I am writing complex code to handle potentially infinite tails. Yes, the sound will decay eventually, but it might be in 1 second or it might be in 10 seconds.
64-bit processing
I am not a fan of 64-bit sound data. Most people record at 16 bits or 24 bits. Most DAWs probably process at 32 bits, although I could be wrong.
16 is plenty. 16 can handle both the dynamic range and noise floor appropriate for human hearing. 24 bits may provide some protection against noise introduced by computations. 32 is a huge improvement. 64 is just going overboard.
I have tested potential errors at 16 bits and 24 bits, like those from rounding. They are small. I’d be surprised if anyone could hear the difference. There could be some effects that are really, really computationally intensive – a multi-band, multi-threshold compressor / de-esser or a linear phase parametric equalizer. I’ve worked on both. Yes, they do a lot of work – so much so that it is hard to test automations on top of controls. The computer can’t handle the extra work. But they work perfectly well at 32 bits.
VSTs will handle 32 or 64 or both. You must ask the VST which one. I need more code to handle both and extra code to ask the VST which it should receive.
So many effects
I am testing various effects of course. I am getting my hands on as many free ones as I can.
I now have effects called something like "Milky Way" that sound like a compressor but have controls like an equalizer. What is it? How am I supposed to use it and what should I expect to sound like?
Thankfully, there is no shortage of effects. It is sad though. I bet some of these are great, but nobody will use them.
Errors? Not many
VSTs crash right? Not really. I am quite impressed by both the VST base created by Steinberg and the VST effects available online.
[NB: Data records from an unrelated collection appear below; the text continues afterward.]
Estimated by a model fitted to DFT

ZnTe (space group F-43m), interstitially diffusing W with charge 0, zinc-blende by surrogate r2SCAN => migration barrier 1.07 eV
SiC, interstitially diffusing Ta in charge state +3, 3C by ML-HSE06 => activation energy for migration 2.13 eV
zinc-blende ZnS, interstitial F atoms, q = -1 by estimated r2SCAN => migration enthalpy 1.2 eV
WS2 (space group P63/mmc), In migration by the interstitial mechanism, bulk 2H, charge +3 by ML-HSE06 => migration barrier 1.17 eV
TiO2 (space group P42/mnm), +2 state of Ta on interstitial sites, rutile by estimated r2SCAN => kinetic barrier to long-range diffusion 2 eV
Ge (space group Fd-3m), interstitial Ni diffusion, diamond-cubic, charge +1 by ML-r2SCAN => migration enthalpy 0.14 eV
CdTe, Sr_Cd-V_Cd pair carrying total charge -2, zinc-blende by estimated r2SCAN => hopping barrier for long-range diffusion 1.48 eV
hafnon, HfSiO4, Br(i) carrying total charge +3 by estimated r2SCAN => migration energy 0.89 eV
TiSi2 (space group Fddd), Ru hopping via vacancies, C54, on Si's site, paired with a vacancy of Si by ML-predicted r2SCAN => kinetic barrier to long-range diffusion 1.43 eV
ZnO (space group P63mc), C hopping via vacancies, wurtzite, on O's site, paired with a vacancy of O, charge -2 by ML-r2SCAN => energy barrier for diffusion (excluding formation) 2.76 eV
Y3Al5O12 (space group Ia-3d), migration of interstitial Fe, garnet, charge 0 by ML-predicted HSE06 => migration enthalpy 0.59 eV
Ga2O3 (space group C2/m), migration of interstitial Au, β-phase, charge -1 by estimated r2SCAN => migration barrier 0.81 eV
orthorhombic NiSi, In on the Ni site paired with a Ni vacancy by estimated r2SCAN => long-range migration barrier 2.51 eV
zinc-blende InP, Zr interstitial, q = 0 by estimated r2SCAN => migration barrier 1.27 eV
GeO2, Ca substituting Ge and migrating via a Ge vacancy [-6], rutile by estimated HSE06 => migration barrier 2.52 eV
bixbyite In2O3, -5 state of In-site Li with an adjacent In vacancy by estimated r2SCAN => diffusion barrier 1.6 eV
bixbyite Y2O3, Mn_Y-V_Y pair in charge state +1 by ML-r2SCAN => migration barrier 2.86 eV
YF3, Sn atom at an interstitial site with charge 0, orthorhombic by ML-predicted r2SCAN => kinetic barrier to long-range diffusion 0.7 eV
Al2O3 (space group R-3c), vacancy-mediated Ni diffusion, corundum, on Al's site, paired with a vacancy of Al, charge -3 by estimated r2SCAN => migration enthalpy 2.3 eV
zinc-blende GaSb, interstitially diffusing Mn in the 0 charge state by estimated r2SCAN => migration enthalpy 0.4 eV
fluorite CaF2, +4 state of Zr interstitial by ML-HSE06 => rate-limiting migration barrier 3.09 eV
Si, Ag(Si) diffusing via V(Si) in the 0 charge state, diamond-cubic by ML-r2SCAN => hopping barrier for long-range diffusion 1.58 eV
rock-salt TiC, Sr_Ti bound to a nearest-neighbour Ti vacancy by surrogate r2SCAN => rate-limiting migration barrier 4.79 eV
diamond, C-site Fe with an adjacent C vacancy carrying total charge -2 by ML-estimated r2SCAN => migration barrier 7.24 eV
These calculated values have been blurred a little, so none is exact

approximate HSE06 gives a single Mg atom replacing Hf immediately neighbouring N at a site normally held by O in polar orthorhombic HfO2 (remark: the host may rearrange around Mg_Hf–N_O(0); Mg_Hf–N_O(-1) has rearranged away from the named sites; the host may rearrange around Mg_Hf–N_O(-1)) a E_C − ε(0/-1) of 3.59 eV.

These calculated values have been blurred a little, so none is exact

baddeleyite-type HfO$_{2}$, nearest-neighbor N$_{O}$–Nb$_{Hf}$ pair by approximate HSE06 → association energy for Fermi level in the middle of the gap (isolated defects minus complex) 0.75 eV
3C-SiC [F$\bar{4}$3m], nearest-neighbor B$_{Si}$–H$_{i}$ pair by approximate HSE06 → association energy for Fermi level at the conduction band minimum (isolated defects minus complex) 1.4 eV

None of the values below was calculated or measured; each is a machine-learned estimate of what the named method would yield. Some random noise has been added.

Q: What is the surrogate HSE06 pair binding energy (neutral charge states, negative if unbound) for the nearest-neighbour pair of Cu on the Ge sublattice and an extra Nb atom between lattice sites in SiGe (F-43m)? A: about 1.7 eV.
Method: surrogate HSE06; property: neutral complex binding energy; structure: a single P atom replacing Ge and an extra Al atom between lattice sites side by side in SiGe, ordered as zinc blende (the real alloy is random); value: 0.51 eV.
For one S atom in an interstitial position trapped by the S2V cluster in Si (Fd-3m), we find the surrogate HSE06 interstitial detachment energy (cost of moving the added interstitial far from the cluster, all species neutral) to be about 4.3 eV.
If surrogate HSE06 is used for the CGa2V complex in Si, the resulting full dissociation energy (cost of separating the cluster into a vacancy and individual dopants, all neutral) is 3.0 eV.
[surrogate HSE06] The binding energy of the added interstitial for an extra Ag atom between lattice sites trapped by a vacancy with four Al on neighbouring lattice sites in germanium (remark: all defects neutral) is 2.94 eV.
With the surrogate HSE06 functional, the sequential binding energy (energy with which the preformed neutral cluster holds one further neutral interstitial) for the Ti_i defect trapped by a vacancy decorated with two Zn on adjacent substitutional sites in silicon works out to about 2.4 eV.
This section concerns silicon containing an interstitial N atom attached to a vacant site bordered by three Bi in substitutional positions (remark: all defects neutral), whose interstitial-to-cluster binding energy in surrogate HSE06 is 2.1 eV.
With the surrogate HSE06 functional, the capture energy (drop in energy on adding one neutral interstitial to the neutral cluster) for the complex formed when an extra C atom between lattice sites joins a vacant site bordered by four S in substitutional positions in Ge works out to 1.2 eV.
Within surrogate HSE06, the pair binding energy (neutral charge states, negative if unbound) for a pair of adjacent defects in germanium comprising Al at a site normally held by Ge and one W atom in an interstitial position comes to 1.3 eV.
Estimates for ideal, clean interfaces

the Pm-3n V3Si(111)/P-3m1 Nd2O3(0001) interface was studied in ML-predicted r2SCAN+rVV10 (remark: this method failed a lab check: work of separation), where its work of separation equals 2.7 J/m². the P6_3/mmc Hf(10-11)/P-31m Ta2N(11-2-1) interface was studied in ML-predicted r2SCAN+rVV10, where its work of separation equals 5.3 J/m².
Estimated by a model fitted to DFT

1. monoclinic ZrO2 (space group P21/c), complex of fluorine substituting for oxygen and an extra, interstitial lithium atom: surrogate HSE06 (remark: shallow levels aren't counted) +2/+1 thermodynamic level (from VBM) 4.8 eV
2. rutile GeO2, Cl substituting for O immediately neighbouring As substituting for Ge: ML-predicted HSE06 complex binding energy for total charge 0 0.96 eV
3. 4H-SiC, one Cu atom in an interstitial position and the O-on-C substitution on neighbouring sites: estimated HSE06 equilibrium binding energy at mid-gap 0.41 eV
4. hafnon, HfSiO4, first-neighbour pair formed by W at a site normally held by Si and a vacancy left by a missing O atom: estimated HSE06 binding energy (positive if they attract) (W_Si(0) + v_O(0) → W_Si–v_O(0)) 1.58 eV
5. monoclinic Ga2O3, Zr on the Ga sublattice paired with Li at an interstitial site at nearest-neighbour distance: estimated HSE06 pair binding energy (Zr_Ga(+1) + Li_i(+1) → Zr_Ga–Li_i(+2)) -0.39 eV
6. diamond cubic Si (space group Fd-3m), first-neighbour pair formed by an extra Co atom between lattice sites and substitutional Ti on the Si site: ML-HSE06 binding energy for E_F pinned at the conduction band's bottom 0.2 eV
7. bixbyite In2O3 (space group Ia-3), Ca replacing an In atom paired with N substituting for O: ML-estimated HSE06 binding energy (positive if they attract) (Ca_In(-1) + N_O(0) → Ca_In–N_O(-1)) -0.11 eV
8. monoclinic HfO2, complex of a Sc_Hf substitution and Ta in place of one Hf atom: surrogate HSE06 pair binding energy at total charge -1 0.06 eV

There are a lot of reverbs that are better than the ones I created for Orinj, although the Orinj simple compressor is probably better than most compressors out there and one Orinj equalizer is more intuitive.
We will put out version 9 of Orinj soon – one with a completely revised use of VST (processors, not instruments), new automations, new SoundFont and MIDI handling, and so on.
A lot of work went into handling VSTs. I am thinking about this. The whole VST thing is in C/C++. If a VST crashes, there are no good ways of handling it. And then, we will never know whether it is the Steinberg VST base (unlikely), the work of some VST developer (more likely), or something in Orinj (much more likely).
Thankfully, there should be no loss of sound data in Orinj. In fact, we’ve recorded and mixed multiple songs on it and never lost data. Only in one case did we lose a session, but the tracks of the session were still there. All we had to do was import them.
I am done with this for a bit. VSTs in Orinj are stable (on Windows and Linux at least). I am enjoying a few.